The House has no plans to consider legislation from Sen. Jay Rockefeller (D-W.Va.) to bolster online video services, according to Rep. Bob Latta (R-Ohio).
"When I look at what's happening in our committee — full committee and also in the subcommittee — I probably would say that's not going to see very much work on our side, if any," said Latta, the vice chairman of the Energy and Commerce Committee's subcommittee on Communications and Technology, during an interview on C-SPAN's "The Communicators," set to air Saturday.
Latta noted that Rep. Greg Walden (R-Ore.), the chairman of the Communications subcommittee, has called Rockefeller's bill a "bold initiative."

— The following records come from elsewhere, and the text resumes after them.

{"compound": "Rh2NpSi2", "space_group": "I4/mmm", "method": "r²SCAN", "density of electronic states g(E) within roughly 0.2 eV on either side of the Fermi level [states/eV per atom]": 0.559, "spin polarisation of the electronic states near the Fermi level [%]": 27.83, "largest single-site spin moment (m_max) [μ_B]": 3.731}
{"compound": "Pd5ReGe", "space_group": "P4/mmm", "system": "in the unit cell of RePd5Si", "method": "GGA-PBEsol", "density of electronic states g(E) within roughly 0.2 eV on either side of the Fermi level [states/eV per atom]": 1.139, "spin polarisation of the electronic states near the Fermi level [%]": 5.61, "largest single-site spin moment (m_max) [μ_B]": 0.681}
{"compound": "GaIr4Mn3", "space_group": "Pmmm", "system": "(001) biaxial strain, ε = -2.4%", "method": "LDA", "remark": "doubtful", "density of electronic states g(E) within roughly 0.2 eV on either side of the Fermi level [states/eV per atom]": 0.614, "spin polarisation of the electronic states near the Fermi level [%]": 4.52, "largest single-site spin moment (m_max) [μ_B]": 2.594}
{"compound": "ScGeSbSe4", "space_group": "R3m", "system": "+1.6% biaxial strain in the (0001) plane, other dimensions held", "method": "LDA", "density of electronic states g(E) within roughly 0.2 eV on either side of the Fermi level [states/eV per atom]": 0.067, "strain energy [meV atom⁻¹]": 4.430, "mean in-plane stress σ∥ (positive = tensile) [GPa]": 1.944}
{"compound": "NiCu3Te4", "space_group": "P-43m", "system": "in the unit cell of Cu3ZnTe4", "method": "HSE06", "density of electronic states g(E) within roughly 0.2 eV on either side of the Fermi level [states/eV per atom]": 0.477}
{"compound": "neptunium monophosphide", "space_group": "P63/mmc", "method": "r²SCAN", "remark": "doubtful: it relaxed to a cell whose proportions differ from the given one's by over 8%", "density of electronic states g(E) within roughly 0.2 eV on either side of the Fermi level [states/eV per atom]": 0.321, "average Fermi velocity [10⁵ m/s]": 1.487, "spin polarisation of the electronic states near the Fermi level [%]": 99.15, "largest single-site spin moment (m_max) [μ_B]": 3.899, "lab value": "NpP (Fm-3m): ordered moment 2.2 μB (for Np)"}
{"compound": "MnMoWV", "space_group": "P42/mmc", "method": "GGA-PBEsol", "density of electronic states g(E) within roughly 0.2 eV on either side of the Fermi level [states/eV per atom]": 0.490}
{"compound": "FeRu2Ti3", "space_group": "P4/mmm", "system": "at 12 gigapascals", "method": "SCAN+rVV10", "density of electronic states g(E) within roughly 0.2 eV on either side of the Fermi level [states/eV per atom]": 0.223}
{"compound": "AlFeGe", "space_group": "P4/nmm", "method": "HSE06", "density of electronic states g(E) within roughly 0.2 eV on either side of the Fermi level [states/eV per atom]": 0.303, "shear modulus (VRH average) [GPa]": 91.91, "Young's modulus E in the Hill approximation [GPa]": 228.9, "elastic stiffness c11 [GPa]": 294.8, "elastic stiffness c12 [GPa]": 56.07, "elastic stiffness c13 [GPa]": 82.31}
{"compound": "In4NAs3", "space_group": "P3m1", "system": "+2% [0001] uniaxial strain", "method": "LDA", "density of electronic states g(E) within roughly 0.2 eV on either side of the Fermi level [states/eV per atom]": 0.121}
{"compound": "Si5GeSn4", "space_group": "R3m", "system": "(10-10) biaxial strain, ε = +0.5%", "method": "GGA-PBEsol", "density of electronic states g(E) within roughly 0.2 eV on either side of the Fermi level [states/eV per atom]": 0.027, "strain energy [meV atom⁻¹]": 0.484, "mean in-plane stress σ∥ (positive = tensile) [GPa]": 0.654}
{"compound": "SnTaS2Se2", "space_group": "P-3m1", "method": "mBEEF", "density of electronic states g(E) within roughly 0.2 eV on either side of the Fermi level [states/eV per atom]": 0.373}
{"compound": "Ge3S4Te2", "space_group": "P3m1", "system": "(0001) biaxial strain, ε = +0.5%", "method": "r2SCAN+D3(BJ)", "density of electronic states g(E) within roughly 0.2 eV on either side of the Fermi level [states/eV per atom]": 0.482, "strain energy [meV atom⁻¹]": 0.525, "mean in-plane stress σ∥ (positive = tensile) [GPa]": 0.805}
{"compound": "Ag4SeO5", "space_group": "I4/m", "method": "r²SCAN", "density of electronic states g(E) within roughly 0.2 eV on either side of the Fermi level [states/eV per atom]": 0.416}
{"compound": "Ga5Co2Ba", "space_group": "Immm", "method": "GGA-PBEsol", "density of electronic states g(E) within roughly 0.2 eV on either side of the Fermi level [states/eV per atom]": 0.587}
{"compound": "NbSnPtTe6", "space_group": "R3", "system": "-2% biaxial strain in the (0001) plane", "method": "rVV10", "density of electronic states g(E) within roughly 0.2 eV on either side of the Fermi level [states/eV per atom]": 0.573, "strain energy [meV atom⁻¹]": 5.511, "mean in-plane stress σ∥ (positive = tensile) [GPa]": -1.382}
{"compound": "CTi2", "space_group": "P-3m1", "method": "r²SCAN", "density of electronic states g(E) within roughly 0.2 eV on either side of the Fermi level [states/eV per atom]": 0.709, "average Fermi velocity [10⁵ m/s]": 2.688, "shear modulus (VRH average) [GPa]": 57.73, "Young's modulus E in the Hill approximation [GPa]": 152.8, "elastic stiffness c11 [GPa]": 361.1, "elastic stiffness c12 [GPa]": 67.85}
{"compound": "GaAl2Pt3Zr3", "space_group": "Amm2", "method": "WC", "density of electronic states g(E) within roughly 0.2 eV on either side of the Fermi level [states/eV per atom]": 0.335}
{"compound": "1T-TaS2", "space_group": "P-3m1", "method": "r2SCAN+D3(BJ)", "density of electronic states g(E) within roughly 0.2 eV on either side of the Fermi level [states/eV per atom]": 0.504, "average Fermi velocity [10⁵ m/s]": 5.319}
{"compound": "Ni3Pt2B2", "space_group": "C2/m", "system": "at 4.5 gigapascals", "method": "LDA", "density of electronic states g(E) within roughly 0.2 eV on either side of the Fermi level [states/eV per atom]": 0.476}
{"compound": "GaCu2La", "space_group": "P63/mmc", "method": "GGA-PBEsol", "density of electronic states g(E) within roughly 0.2 eV on either side of the Fermi level [states/eV per atom]": 0.839}
{"compound": "Nb2SSe3", "space_group": "P3m1", "method": "r2SCAN+rVV10", "density of electronic states g(E) within roughly 0.2 eV on either side of the Fermi level [states/eV per atom]": 0.926}
{"compound": "Ca6Cd2N", "space_group": "Fm-3m", "method": "HSE06", "remark": "doubtful", "density of electronic states g(E) within roughly 0.2 eV on either side of the Fermi level [states/eV per atom]": 0.580}
{"compound": "WTi2Ge2", "space_group": "P4/mbm", "method": "r2SCAN+SOC", "density of electronic states g(E) within roughly 0.2 eV on either side of the Fermi level [states/eV per atom]": 0.323}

Rockefeller's bill, the Consumer Choice in Online Video Act, would provide certain legal protections to online video sites and would bar cable, broadcast and media companies from engaging in anti-competitive practices against online services.
The goal of Rockfeller's bill is to make online video a full-fledged competitor to cable television.
A small but growing number of consumers are dropping cable TV subscriptions in favor of online options, but there is fear that the established video companies could use their market power to kill off the online competition.
Cable companies, for example, offer video programming and also provide broadband Internet service. In an effort to protect their own cable TV businesses, they could decide to slow down their customers' access to online video sites.
Media companies could also limit the ability of the online video services to buy access to movies and TV shows for their libraries.
“Consumers must be able to benefit from online video’s promise of decreased costs, increased choice, and higher-quality video content," Rockefeller said in a statement when he introduced the bill last week. "And I strongly believe that my legislation will help foster a consumer-centric revolution in the video marketplace.”
Rockefeller, the chairman of the Senate Commerce Committee, will retire at the end of next year.